Inventor hopes to prevent furniture deaths

September 18, 2006

Albany-- So far this year, ten children nationwide have died from furniture and televisions falling on them. Last year at least 3,000 children were injured. A South Georgia man may just have the remedy.

Logan Moore is just like many 4-year-old boys.  He spends lots of time laying back and watching a little television. "I watch funny stuff and cartoons," says Logan.

But one of his favorite pastimes can be a big fear for his mother. Casey Moore has two small children in the house and doesn't want either one close to the television.

"I've always had a fear of them falling out, just smashing them if it fell out on them," says Moore. And she doesn't trust what can sometimes be unsturdy furniture.  But what you could call the inventor next door just might have the answer.

"The name that I've trademarked now is Ankor, A-N-K-O-R," says inventor Donnie Faulk. It's an invention that could spell safety for families nationwide.  Donnie Faulk dreamed the idea up while watching a segment on furniture deaths several years ago.  Before he knew it, there was a patent with his name on it.

"You put one end to the wall, one end to the furniture," says Faulk. Right now the idea is on paper and Faulk has been busy getting the project off the ground.  Once funded, he says the Ankor will begin fulfilling it's purpose.
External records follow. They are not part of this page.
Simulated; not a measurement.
{"formula": "MnTi2(PO4)3", "space_group": "R-3c", "property": "refractive index and optical absorption", "method": {"name": "r²SCAN+U by independent particles, moved to HSE06's gap, without excitons, local fields, phonons or spin–orbit coupling", "program": "dft", "known_error": "We have no test on magnets, and in our tests on 54 other crystals with direct gaps over 1.2 eV, it missed the refractive index measured below the gap by 3% on average."}, "notes": ["Those differ slightly, which adds to the error of any difference between the runs, and can by itself fail a check.", "In a magnet one shift for all transitions is crude, and those within an ion's own shell, which colour many such crystals, are missing.", "HSE06 can hold up moments and open a false gap in a compound that is really a metal, as many with one d electron or a mixed valence are.", "The onsets share the error of HSE06's gap. In our tests on 44 magnetic insulators of 3d metals, HSE06 missed the measured gap, mostly an edge of absorption, by 0.7 eV on average, and was usually too wide.", "Coordinates of k are in the reciprocal axes of the conventional cell.", "The remaining notes are on the crystal's structure and ground state.", "In our tests on oxides, the gap in r²SCAN with a U missed measured ones by 0.5 eV on average, and was about as often too wide as too narrow.", "r²SCAN+U can choose the wrong magnetic order, or give one to a crystal that really has none."], "caution": "Some of these results are doubtful; see the notes after them.", "structure": {"cell": {"a": 8.623, "c": 20.936}, "sites": [["Mn", "6b", 0, 0, 0], ["Ti", "12c", 0, 0, 0.1445], ["P", "18e", 0.2934, 0, 0.25], ["O", "36f", -0.003, 0.1914, 0.1901], ["O", "36f", 0.0196, 0.1856, 0.9219]], "relaxed_in": "r²SCAN+U (U = 1.7 eV on Mn and 1.4 eV on Ti)", "starting_structure": "a calculated one from the Materials Project"}, "values": {"refractive_index_at_long_wavelengths": 2.95, "electronic_permittivity": 8.69, "refractive_index_at_589_nm": 1.76, "refractive_index_at_589_nm_by_polarisation": {"across c": 1.86, "along c": 1.54}, "birefringence_at_long_wavelengths": 2.492, "birefringence_at_589_nm": 0.321, "abbe_number": null, "onset_of_direct_absorption_at_1_per_μm_eV": 0.42, "onset_above_band_gap_eV": 0.01, "onset_of_direct_absorption_at_10_per_μm_eV": 0.46, "direct_absorption_at_589_nm_per_μm": 0, "efficiency_of_an_ideal_solar_cell_0.5_μm_thick_by_direct_absorption_percent": 3.0}, "ground_state": {"method": "r²SCAN+U", "program": "dft", "energy_above_hull_meV_per_atom": 1, "magnetic_order": "ferrimagnetic", "kind_of_order_is_decided_in_this_method": false}, "notes_on_the_results": {"notes": ["Every transition is moved up by 0.19 eV, which makes the least direct gap 0.42 eV, as in HSE06. That is also its band gap, to within 0.02 eV.", "The transition across r²SCAN+U's least direct gap, at a point near k = (0.01, 0, 0.93), is weak: its Kane energy 2|p|²/m is 0.09 eV, as a mean over polarisations (0.00 across c and 0.28 along c). No transition at that point up to 3.0 eV higher has a mean Kane energy of 1 eV. But absorption is strong just above that gap, so the transition across the least direct gap doesn't describe the edge.", "Some polarisation reaches 1 per μm at 0.42 eV, and at 0.58 eV all of them do, a spread of 0.16 eV. By axis, it is first reached at 0.58 eV across c and 0.42 eV along c.", "Up to 7 eV, the mean ε₂, smoothed, has 5 peaks, of which the lowest in energy and the most prominent are 14 at 0.5 eV, 0.76 at 3.8 eV, 2.8 at 5.0 eV and 1.8 at 6.3 eV.", "The mean index rises by 0.1321 from 656 to 486 nm, for an Abbe number of 5.8, which doesn't count, since the crystal absorbs at or near those wavelengths.", "Sunlight (AM1.5G) offers 66.9 mA/cm² above the band gap of 0.41 eV, of which a film 500 nm thick on a mirror, with no reflection at its front, absorbs 23.1. With only the radiative loss of a perfect absorber with that gap, a film's efficiency would be 3.0%.", "Where absorption is strong near so narrow a direct gap, a small error in that gap changes the index greatly, even at long wavelengths. So the index, the permittivity and any birefringence may be far off.", "The remaining notes are on the crystal's structure and ground state.", "The magnetic order is undecided, since the lowest states are too close to rank with confidence."]}, "run_times": {"this_property": ["HSE06 single point with band energies, 2 runs (36 atoms, 16 k-points, spin-polarised): 2.5 min (bands at 7 k-points) and 3.1 min (bands at 11 k-points) on 16 vCPUs (AMD EPYC).", "PBEsol+U single point, 2 runs (36 atoms, 9 k-points, spin-polarised): 18 to 22 s each on 4 vCPUs (AMD EPYC).", "PBEsol+U search for the lowest filling of the orbitals (36 atoms, 9 k-points, spin-polarised, light settings): 3.7 min on 4 vCPUs (AMD EPYC).", "HSE06 single point with band energies (36 atoms, 16 k-points, bands at 7 k-points, spin-polarised): 8.7 min on 16 vCPUs (AMD EPYC).", "r²SCAN+U single point with independent-particle optics, 2 runs (36 atoms, 108 k-points, spin-polarised): 56 s (1 k-point for the optics, 71 empty bands) and 60 min (130 empty bands) on 16 vCPUs (AMD EPYC).", "Together these used 20 vCPU-hours."]}}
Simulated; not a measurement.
{"formula": "Ag3OF", "space_group": "C2/m", "property": "orbital make-up of the electronic states", "method": {"name": "r²SCAN, with Löwdin's projections of the states", "program": "our DFT code", "known_error": "In our tests on 61 crystals, our DFT code and VASP agreed within 0.05 eV on a centre and 1 point on a share nine times in ten, but another choice of orbitals often changes a share by 10 to 60% of itself, and typically moves a centre by 0.1 eV, or by 0.3 for an early metal's d and 0.7 for a metal's p."}, "notes": ["Our DFT code projects the states on free atoms' orbitals, made orthogonal by Löwdin's method, and our own script averages over energy, so counts and shares are approximate.", "A shell's centre is the mean energy of the middle 80% of its filled states, over all its element's atoms, and its marks are the means around their 10% and 90% points. Its count includes its share of the bonds, so a formally empty shell has one too.", "What a shell has below the lowest energy that is counted, as in the 2s bands of N, O and F, is left out, so its count can be short.", "Energies are from the Fermi level, and states are counted down to −12 eV. A shell may have gaps between its marks, so its centre is a mean and needn't be a level. Weight in a distant band can pull a mark far out, and the centre too.", "Densities of states are of both spins, and are converged to about 5%, except beside narrow peaks and in dips. Those at the Fermi level are averaged over about 0.1 eV, so beside a steep edge they take in its tail.", "The rest of the states lies in shells that aren't named, such as most elements' outer s, or in no orbital, as between the atoms. Most metals' empty p shells aren't projected on, so their neighbours' counts and shares take in part of that weight.", "The remaining notes are on the crystal's structure and ground state.", "r²SCAN puts Cu's and Ag's filled d levels too high, so such a compound's gap is typically 0.8 to 1.5 eV too narrow, and can close."], "caution": "Some of these results are doubtful; see the notes after them.", "values": {"filled_shells": {"Ag 4d": {"electrons_per_atom": 9.8, "centre_eV": -3.09, "lower_mark_eV": -4.9, "upper_mark_eV": -1.6}, "O 2p": {"electrons_per_atom": 5.0, "centre_eV": -3.38, "lower_mark_eV": -5.7, "upper_mark_eV": -0.5}, "F 2p": {"electrons_per_atom": 5.7, "centre_eV": -4.61, "lower_mark_eV": -6.0, "upper_mark_eV": -1.9}}, "states_at_the_fermi_level_per_eV_per_atom": 0.069, "mean_states_per_eV_per_atom_in_ranges_from_the_fermi_level": {"−1.5 to 0 eV": 0.67, "−0.3 to 0 eV": 0.4, "0 to 0.3 eV": 0.027, "0 to 1.5 eV": 0.086}, "shares_at_the_fermi_level_percent": {"Ag 4d": 46, "O 2p": 40, "F 2p": 5, "the rest": 9}, "states_at_the_fermi_level_per_eV_per_atom_of_its_element": {"Ag 4d": 0.053, "O 2p": 0.14, "F 2p": 0.018}}, "structure": {"cell": {"a": 11.05, "b": 4.446, "c": 6.892, "beta": 118.45}, "sites": [["Ag", "4i", 0.0616, 0, 0.3443], ["Ag", "4i", 0.3257, 0, 0.3391], ["Ag", "4i", 0.3448, 0, 0.872], ["O", "4i", 0.4624, 0, 0.6941], ["F", "4i", 0.1736, 0, 0.9711]], "relaxed_in": "r²SCAN", "starting_structure": "a calculated one from the Alexandria database"}, "ground_state": {"method": "r²SCAN", "program": "our DFT code", "energy_above_hull_meV_per_atom": 62, "magnetic_order": "none"}, "notes_on_the_results": {"notes": ["Averaged over about 0.1 eV, the curve that gives the ranges' means has 0.140 at its own Fermi level, so the figures at the Fermi level depend much on how the states are smeared and sampled.", "Within 1.5 eV of the Fermi level the density of states, per eV and atom and averaged over about 0.1 eV, is highest (1.03) at −1.35 eV. It stays above half of that from −1.58 to −0.23 eV, which reaches beyond those 1.5 eV. Within 1.5 eV of the Fermi level it is lowest (0.028) at +0.15 eV."]}, "run_times": {"this_property": ["Our DFT code, r²SCAN single point with density of states (10 atoms, 10×10×10 k-mesh, 18×18×18 k-mesh for the density of states): 68 s on 16 vCPUs (AMD EPYC)."]}}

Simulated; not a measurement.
{"formula": "KInSnCl4", "space_group": "I4mm", "property": "refractive index and optical absorption", "method": {"name": "r²SCAN+rVV10 by independent particles, moved to HSE06's gap, without excitons, local fields, phonons or spin–orbit coupling", "program": "dft", "known_error": "In our tests on 54 crystals with direct gaps over 1.2 eV, it missed the refractive index measured below the gap by 3% on average, while Abbe numbers were about a quarter too high, and absorption near the edge was often only half the measured."}, "notes": ["The onsets share the error of HSE06's gap. In our tests on 31 oxides and halides of Zn, Cd, Ga, In, Ge, Sn or Sb, HSE06's gap was nearly always narrower than the measured one, by 0.55 eV on average.", "If this is a halide perovskite, its gap with the coupling is far too narrow: in our tests by 0.5 eV with germanium, and in static cubic cells by 1.1 to 2.1 with tin and 1.5 with lead.", "Coordinates of k are in the reciprocal axes of the conventional cell.", "The remaining notes are on the crystal's structure and ground state.", "The gap of a halide in r²SCAN+rVV10 is typically 25 to 35% too narrow, by our tests.", "With spin–orbit coupling a gap in r²SCAN+rVV10 is usually too narrow, so it needn't be nearer the real one than the gap without."], "caution": "Some of these results are doubtful; see the notes after them.", "values": {"refractive_index_at_long_wavelengths": 2.06, "electronic_permittivity": 4.26, "refractive_index_at_589_nm": 2.51, "refractive_index_at_589_nm_by_polarisation": {"across c": 2.68, "along c": 2.12}, "birefringence_at_long_wavelengths": 0.084, "birefringence_at_589_nm": 0.562, "abbe_number": null, "onset_of_direct_absorption_at_1_per_μm_eV": 2.14, "onset_above_band_gap_eV": 0.0, "onset_of_direct_absorption_at_10_per_μm_eV": 2.27, "direct_absorption_at_589_nm_per_μm": 0, "efficiency_of_an_ideal_solar_cell_0.5_μm_thick_by_direct_absorption_percent": 19.7}, "structure": {"cell": {"a": 5.457, "c": 15.721}, "sites": [["K", "2a", 0, 0, 0], ["In", "2a", 0, 0, 0.2784], ["Sn", "2a", 0, 0, 0.6346], ["Cl", "2a", 0, 0, 0.4463], ["Cl", "2a", 0, 0, 0.8055], ["Cl", "4b", 0, 0.5, 0.1163]], "relaxed_in": "r²SCAN+rVV10", "starting_structure": "a calculated one from the Alexandria database"}, "ground_state": {"method": "r²SCAN+rVV10", "program": "dft", "energy_above_hull_meV_per_atom": 145, "magnetic_order": "none"}, "notes_on_the_results": {"notes": ["Every transition is moved up by 0.39 eV, which makes the least direct gap 2.14 eV, as in HSE06. That is also its band gap.", "The transition across r²SCAN+rVV10's least direct gap, at the zone-boundary point k = (0.5, 0.5, 0), is allowed: its Kane energy 2|p|²/m is 3.19 eV, as a mean over polarisations (4.8 across c and 0.00 along c). Another strong transition lies only 0.06 eV higher, and isn't counted.", "Some polarisation reaches 1 per μm at 2.14 eV, and at 3.03 eV all of them do, a spread of 0.89 eV. By axis, it is first reached at 2.14 eV across c and 3.03 eV along c.", "Up to 9 eV, the mean ε₂, smoothed by 0.1 eV, has 6 peaks, of which the lowest in energy and the most prominent are 1.9 at 2.4 eV, 2.9 at 3.9 eV, 5.3 at 5.5 eV and 3.6 at 7.2 eV.", "The mean index doesn't rise from 656 nm to 486, where it is 2.29 and 2.23, so it has no Abbe number.", "Sunlight (AM1.5G) offers 11.7 mA/cm² above the band gap of 2.14 eV, of which a film 500 nm thick on a mirror, with no reflection at its front, absorbs 11.6. With only the radiative loss of a perfect absorber with that gap, a film's efficiency would be 19.7%.", "Spin–orbit coupling, which is left out, narrows the least direct gap by 0.19 eV, and may move the onsets by as much. The absorption at 589 nm could then be much stronger."]}, "run_times": {"this_property": ["HSE06 single point with band energies (7 atoms, 75 k-points, bands at 4 k-points): 22 s on 16 vCPUs (Intel Xeon).", "r²SCAN+rVV10 single point with independent-particle optics (7 atoms, 75 k-points, 73 bands, k·p interpolation between the k-points): 32 s on 4 vCPUs (Intel Xeon).", "r²SCAN+rVV10 single point with independent-particle optics (7 atoms, 75 k-points, 1 k-point for the optics, 15 empty bands): 25 s on 4 vCPUs (Intel Xeon).", "Together these used 9.7 vCPU-minutes."]}}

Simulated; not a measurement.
{"formula": "CdBeTe2", "space_group": "Pmc2_1", "property": "surface energy and band edges", "of": {"face": "(0 1 0)", "termination": "Te, with Be at 0.17 Å beneath it as cut"}, "method": {"name": "r²SCAN+rVV10 on a slab, with HSE06 for the band edges that are marked so", "program": "dft", "known_error": "In our tests on ten faces, ionisation energies were on average 0.4 eV off in HSE06 and 0.8 in r²SCAN, and up to 1.1 and 1.7 too low (MgO), and seven faces' affinities 0.3 and 0.4 eV off on average, and up to 0.9 and 1.2; the surface energy is untested."}, "notes": ["The band edges are the crystal's own, and leave out the face's states in the gap.", "The cut breaks 6.7 Be–Te (2.44 Å) bonds per nm², for the two new faces together.", "The slab is bare and stoichiometric. A learned potential (PET-OMat) chose its cut and starting positions, from which r²SCAN+rVV10 relaxed it, with its middle held. A reconstruction may have been missed.", "The remaining notes are on the crystal's structure and ground state.", "The gap in r²SCAN+rVV10 is typically 20 to 30% too narrow, by our tests.", "With spin–orbit coupling a gap in r²SCAN+rVV10 is usually too narrow, so it needn't be nearer the real one than the gap without."], "values": {"surface_energy_J_per_m2": 0.41, "ionisation_energy_eV": 5.39, "electron_affinity_eV": 3.5, "ionisation_energy_hse06_eV": 5.6, "electron_affinity_hse06_eV": 3.29, "gap_at_face_eV": 1.76, "filled_surface_states_above_valence_top_eV": 0.13, "tensile_surface_stress_averaged_over_directions_N_per_m": 0.2, "outer_atoms_move_out_from_slab_middle_A": {"Te": 0.15}}, "structure": {"cell": {"a": 4.213, "b": 7.512, "c": 7.067}, "sites": [["Cd", "2a", 0, 0.1721, 0], ["Be", "2b", 0.5, 0.343, 0.4931], ["Te", "2a", 0, 0.1895, 0.3964], ["Te", "2b", 0.5, 0.3661, 0.8405]], "relaxed_in": "r²SCAN+rVV10", "starting_structure": "a calculated one from the Alexandria database", "slab": {"atoms": 24, "thickness_A": 22.5, "surface_cell": {"a": 4.21, "b": 7.07, "gamma": 90.0}}}, "ground_state": {"method": "r²SCAN+rVV10", "program": "dft", "energy_above_hull_meV_per_atom": 40, "magnetic_order": "none"}, "notes_on_the_results": {"notes": ["The values leave out spin–orbit coupling, which takes the crystal's gap from 1.89 to 1.70 eV, and can move both band edges.", "Another cut of this face gives 0.45 J/m².", "The remaining notes are on the crystal's structure and ground state.", "Another structure of this formula, one built by analogy in space group I-42d, lies 22 meV per atom below the crystal."]}, "run_times": {"this_property": ["The learned potential PET-OMat, first guess at the structure, which DFT may not use (8 atoms): 11 s on 4 vCPUs (AMD EPYC).", "The learned potential PET-OMat, screening and relaxations of candidate slabs, 3 runs (at most 128 atoms): from 28 s (1 face) to 3.3 min (13 faces) on 16 vCPUs (AMD EPYC), summing to 4.5 min.", "r²SCAN+rVV10 single point, 4 runs (9 k-points, cell with vacuum): from 18 s (24 atoms) to 26 s (40 atoms) on 16 vCPUs, summing to 90 s.", "r²SCAN+rVV10 single point, 12 runs: from 15 s (8 atoms, 54 k-points) to 63 s (24 atoms, 9 k-points, cell with vacuum) on 4 vCPUs (Intel Xeon), summing to 7.0 min.", "r²SCAN+rVV10 relaxation in a fixed cell, 8 runs (cell with vacuum): from 13 s (24 atoms, 12 k-points, 5 steps) to 59 s (40 atoms, 9 k-points, 4 steps) on 16 vCPUs, summing to 3.5 min.", "r²SCAN+rVV10 single point with band energies, 4 runs (cell with vacuum): from 22 s (24 atoms, 15 k-points, bands at 26 k-points) to 74 s (40 atoms, 9 k-points, bands at 16 k-points) on 16 vCPUs, summing to 2.6 min.", "r²SCAN+rVV10 single point with band energies, 2 runs (8 atoms, bands at 1 k-point): 13 s (45 k-points) and 16 s (54 k-points) on 4 vCPUs (Intel Xeon).", "HSE06 single point with band energies (8 atoms, 54 k-points, bands at 2 k-points): 14 s on 16 vCPUs (AMD EPYC).", "HSE06 single point, 4 runs (cell with vacuum): from 29 s (16 atoms, 6 k-points) to 32 s (24 atoms, 4 k-points) on 16 vCPUs, summing to 2.0 min.", "Together these used 4.3 vCPU-hours.", "These runs were for 4 cuts of its faces together."]}}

"The way I look at it is if you save the children from something happening to them in their younger years then they'll be able to grow up and live healthy lives," says Faulk.

Casey Moore says amen to that. "I just think it would be a wonderful idea," says Moore. Until then, she'll continue keeping a close eye on her two handfuls and teaching them how to be careful.  Little Logan already knows a thing or two.

"That can break and that can break and even that can break," says Logan pointing to items in the house.

Maybe that is the answer, teaching kids early, but some added security from the inventor next door could be the best tip to prevent future furniture tip-overs.

The Consumer Product Safety Commission reports t-v tip-over deaths at twice the typical yearly average so far this year. Faulk is still trying to get funding for his invention but hopes to have 600 pieces ready by this year.